For my “first take” on the Spatial Statistics Resources blog, I learned more about the mathematical statistics contained within the tools of the Spatial Statistics toolbox. I quickly realized that the tools can be grouped by common mathematical principle. For example, all hot spot identification is found using something called the Getis-Ord Gi* statistic. Looking at the Desktop 10 Help website list of sample applications, most tools are listed with an associated mathematical statistic (usually listed in parentheses). For example:

Question: Is the data spatially correlated?

Tool: Spatial Autocorrelation (Global Moran’s I)

Some of the mathematical concepts I am fairly well acquainted with, like ordinary least squares. Others I had never heard of. The Getis-Ord statistic is one I’d never encountered before. I used one of my primary research tools, the internet, and found the statistic was developed in the mid-nineties by the method’s namesake statisticians.

Link to the 1995 paper on the Getis-Ord statistic

But one need not always consult the internet at large. ESRI provides some explanation of each tool in various articles scattered around the Spatial Statistics folder from Desktop 10.0 Help. I’ve begun assembling a list with the link to each math principle/tool/statistics below. I would like to learn about these statistics, what their strengths and weaknesses are, and especially when it is not appropriate to use them (what are the assumptions?).

List of Mathematical Principles/Statistics Underlying the Suite of Available Spatial Statistics

Analyzing Patterns:

How Multi-Distance Spatial Cluster Analysis (Ripley’s K-function) works

How Spatial Autocorrelation (Global Moran’s I) works

How High/Low Clustering (Getis-Ord General G) works

Mapping Clusters:

How Hot Spot Analysis (Getis-Ord Gi*) works

How Cluster and Outlier Analysis (Anselin Local Moran’s I) works

Measuring Geographic Distributions:

How Directional Distribution (Standard Deviational Ellipse) works

Modeling Spatial Relationships:

Geographically Weighted Regression (GWR) (Spatial Statistics)

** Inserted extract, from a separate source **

compound; space group; theory; result
cubic TaNbWRu; F-43m; r²SCAN; "mean Bader charge (Ta) 0.96 e; mean Bader charge (Nb) 1.04 e; mean Bader charge (W) -0.80 e; mean Bader charge (Ru) -1.21 e"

Ordinary Least Squares (OLS) (Spatial Statistics)

 

The class today discussed topics of interest within the ArcGIS Spatial Statistics toolbox using the Spatial Statistics Blog as a starting point (http://blogs.esri.com/esri/arcgis/2010/07/13/spatial-statistics-resources/).   Most students looked for concepts or tools that would be useful to their specific research needs.  For me, I was interested in the discussion surrounding modeling spatial relationships and analyzing patterns and how this might apply to the humpback whale data I am using for my own project.

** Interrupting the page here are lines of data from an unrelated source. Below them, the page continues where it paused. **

DFT results

compound	space group	method	Hill shear modulus [GPa]	Hill-averaged Young's modulus [GPa]	elastic constant C11 [GPa]	elastic constant C12 [GPa]	elastic constant C44 [GPa]
WSBr	F-43m	GGA-PBE	35.47	88.37	94.05	39.81	42.45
{"formula": "KScS2", "sg": "R-3m", "xc": "r²SCAN+D3(BJ)-ATM", "V/N [Å3/atom]": 22.7, "lab value": "volume = 22.76 Å³/atom (292 K, diffraction)"}
{"formula": "Nb3Rh", "sg": "Pm-3n", "xc": "DFT-PBEsol", "V/N [Å3/atom]": 16.7, "lab value": "volume = 16.73 Å³/atom (diffraction)"}
{"formula": "lithium persulfide", "sg": "P-1, no. 2", "xc": "DFT (LDA)", "V/N [Å3/atom]": 16.6}
{"formula": "Sn8CSi", "sg": "I-4, no. 82", "xc": "DFT (r2SCAN)", "V/N [Å3/atom]": 28.9}
{"formula": "TlRb2I3", "sg": "Immm, no. 71", "case": "(001)-plane biaxial strain: -1.5%", "xc": "DFT-PBEsol", "V/N [Å3/atom]": 45.1}
{"formula": "TiSHI", "sg": "R3m, no. 160", "xc": "PET-OMat-S+D3(BJ) (machine-learned potential)", "V/N [Å3/atom]": 16.6}
{"formula": "AlInLa", "sg": "P63/mmc, no. 194", "xc": "DFT-PBEsol", "V/N [Å3/atom]": 25.1}
{"formula": "AuCaP", "sg": "Cmcm, no. 63", "xc": "hybrid DFT (HSE06)", "V/N [Å3/atom]": 20.9, "lab value": "AuCaP (P63/mmc): volume = 20.47 Å³/atom (diffraction)"}
{"formula": "hafnium monosulfide", "sg": "I41md, no. 109", "xc": "r²SCAN+rVV10", "V/N [Å3/atom]": 17.0}
{"formula": "SnGeSi", "sg": "P-3m1, no. 164", "case": "(0001)-plane biaxial strain: +4.5%", "xc": "DFT-PBEsol", "V/N [Å3/atom]": 27.2}
{"formula": "MgCd2HgS4", "sg": "Pm", "case": "+2.4% uniaxial strain along [001]", "xc": "DFT-PBEsol", "V/N [Å3/atom]": 24.5}
{"formula": "InMoO4F", "sg": "C2/m", "case": "+1.5% uniaxial strain along [001]", "xc": "DFT (r2SCAN)", "V/N [Å3/atom]": 17.2}
{"formula": "NbW3", "sg": "Immm", "case": "at 8 GPa", "xc": "r²SCAN+SOC", "V/N [Å3/atom]": 15.9}
{"formula": "NiIrMnMo", "sg": "Pmmm, no. 47", "xc": "MACE-MPA-0 (machine-learned potential)", "V/N [Å3/atom]": 13.2}
{"formula": "Al2Mn2LaC", "sg": "P4/mmm, no. 123", "xc": "MACE-MPA-0 (machine-learned potential)", "V/N [Å3/atom]": 15.2}
{"formula": "Y3InS", "sg": "Pm-3m", "xc": "DFT (r2SCAN)", "V/N [Å3/atom]": 27.4}
{"formula": "Bi4Mg2SrBa2", "sg": "C2/m, no. 12", "xc": "PET-OMAD-S (machine-learned potential)", "V/N [Å3/atom]": 34.4}
{"formula": "L12 Pd3Ti", "case": "(111)-plane biaxial strain: +1.5%", "xc": "hybrid DFT (HSE06)", "V/N [Å3/atom]": 15.0, "lab value": "unstrained Pd3Ti (Pm-3m): volume = 13.94 Å³/atom (diffraction)"}
{"formula": "PdRuLa2", "sg": "P4/mmm, no. 123", "xc": "DFT-PBEsol", "V/N [Å3/atom]": 22.5}
{"formula": "Rh2CoY2Ge", "sg": "C2/m, no. 12", "xc": "DFT-PBEsol", "V/N [Å3/atom]": 16.6}
{"formula": "Ge2BiInTe5", "sg": "Cm, no. 8", "xc": "rev-vdW-DF2", "V/N [Å3/atom]": 32.3}
{"formula": "Ru4Sr2Ge2AsP", "sg": "Amm2, no. 38", "xc": "MACE-MPA-0 (machine-learned potential)", "V/N [Å3/atom]": 19.5}
{"formula": "Al3PAsSb", "sg": "Cm, no. 8", "xc": "hybrid DFT (HSE06)", "V/N [Å3/atom]": 24.1}
{"formula": "V2Cu2C", "sg": "R-3m", "xc": "DFT-PBEsol", "V/N [Å3/atom]": 11.3}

Of particular interest was the “Conceptualization of Spatial Relationships” (http://help.arcgis.com/en/arcgisdesktop/10.0/help/#/Modeling_spatial_relationships/005p00000005000000/) webpage.  This concept is important for most of the tools used in the Spatial Stats toolbox and is critical for data in which there is some degree of locational uncertainty – what is the best spatial conceptualization for your data so that the tool output makes sense with your data?

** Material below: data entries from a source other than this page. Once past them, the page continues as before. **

Computed values

Task: estimate the r²SCAN with HSE06 band edges result for Au vacancy in BaSr4Au2O8 [I4/mmm].
Answer: transition level above valence band (-1/-2) 1.59 eV, transition level below conduction band (-1/-2) 1.42 eV, transition level above valence band (-2/-3) 2.07 eV and transition level below conduction band (-2/-3) 0.94 eV

Task: estimate the DD-RSH-CAM result for a Zr_In center in monoclinic Sn2InBi3Se8 [C2/m].
Answer: transition level above valence band (+1/0) 0.60 eV and transition level below conduction band (+1/0) 0.00 eV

Simulation summary

DFT (LDA) predicts that the (101) surface of t-ZrO₂ (14.7 Å thick film) has an ionization energy of 6.91 eV.
DFT-PBEsol gives the (112̄0) surface of Al₂CS (space group R3m, no. 160) (3.4 Å thick film) an ionization energy of 4.86 eV.
r2SCAN+SOC gives the (112̄0) surface of AlInNSb (space group P3m1, no. 156) (3.9 Å thick film) an ionization energy of 5.30 eV.
DFT-PBEsol predicts that the (100) surface of Cd2ZnS2Se (space group Imm2) (4.1 Å film) has an ionization energy of 5.88 eV.
DFT (LDA) gives a two-dimensional structure of AlSe (space group C2/m, no. 12) (2-layer slab) an ionization energy of 5.18 eV.
DFT-r2SCAN predicts that the (010) surface of SnGeO4 (space group Cmmm) (16.4 Å film) has an ionization energy of 7.62 eV.
DFT-PBEsol gives the (11-20) surface of In2PSb (space group R3m) (4.4 Å film) an ionization energy of 5.09 eV.
PBE+D3(BJ) predicts that the (112̄0) surface of Be₂HgCdS₄ (space group P3m1, no. 156) (7.5 Å thick film) has an ionization energy of 5.65 eV.
DFT-PBEsol predicts that a sheet of PbTiBr6 (space group R3) (4 layers) (remark: doubtful) has an ionization energy of 6.87 eV.
rSCAN gives a (001) thin film of CaO (thickness t ≈ 14 Å) an ionization energy of 4.33 eV.
DFT-PBEsol predicts that the (100) surface of ordered Hf₀.₅Ti₀.₅O₂ (space group C2/m, no. 12) (5.0 Å thick film) has an ionization energy of 5.99 eV.
revPBE predicts that the (100) surface of t-HfO₂ (7.1 Å thick film) has an ionization energy of 5.60 eV.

Other interesting points made in class today include:

The discussion on regression and measuring geographic distributions.

TOOL: Generate Network Spatial Weights

URL: http://help.arcgis.com/en/arcgisdesktop/10.0/help/index.html#//005p0000001z000000

Toolset: Modeling Spatial Relationships

Summary: This tool allows the analysis of the spatial relationship between features whose connections are restricted to a network. This means that the movement between two points can only take place through specific routes. Consequently, if one wants to analyze the shortest distance between two points, the Euclidean (straight-line) might not be the appropriate measurement.

The Generate Network Spatial Weights generates a spatial weight matrix which quantifies the relationship between features based on their neighboring relationships and under the restriction of a network dataset.

 

TOOL: Linear Directional Mean

URL: http://help.arcgis.com/en/arcgisdesktop/10.0/help/index.html#//005p00000017000000

Toolset: Measuring Geographic Distributions

Summary: This tool measures the trend of a set of lines to identify their mean direction, length, and geographic center. It can calculate mean direction and/or mean orientation. In the first case, the start and end points of the lines matter; in the second, they don’t.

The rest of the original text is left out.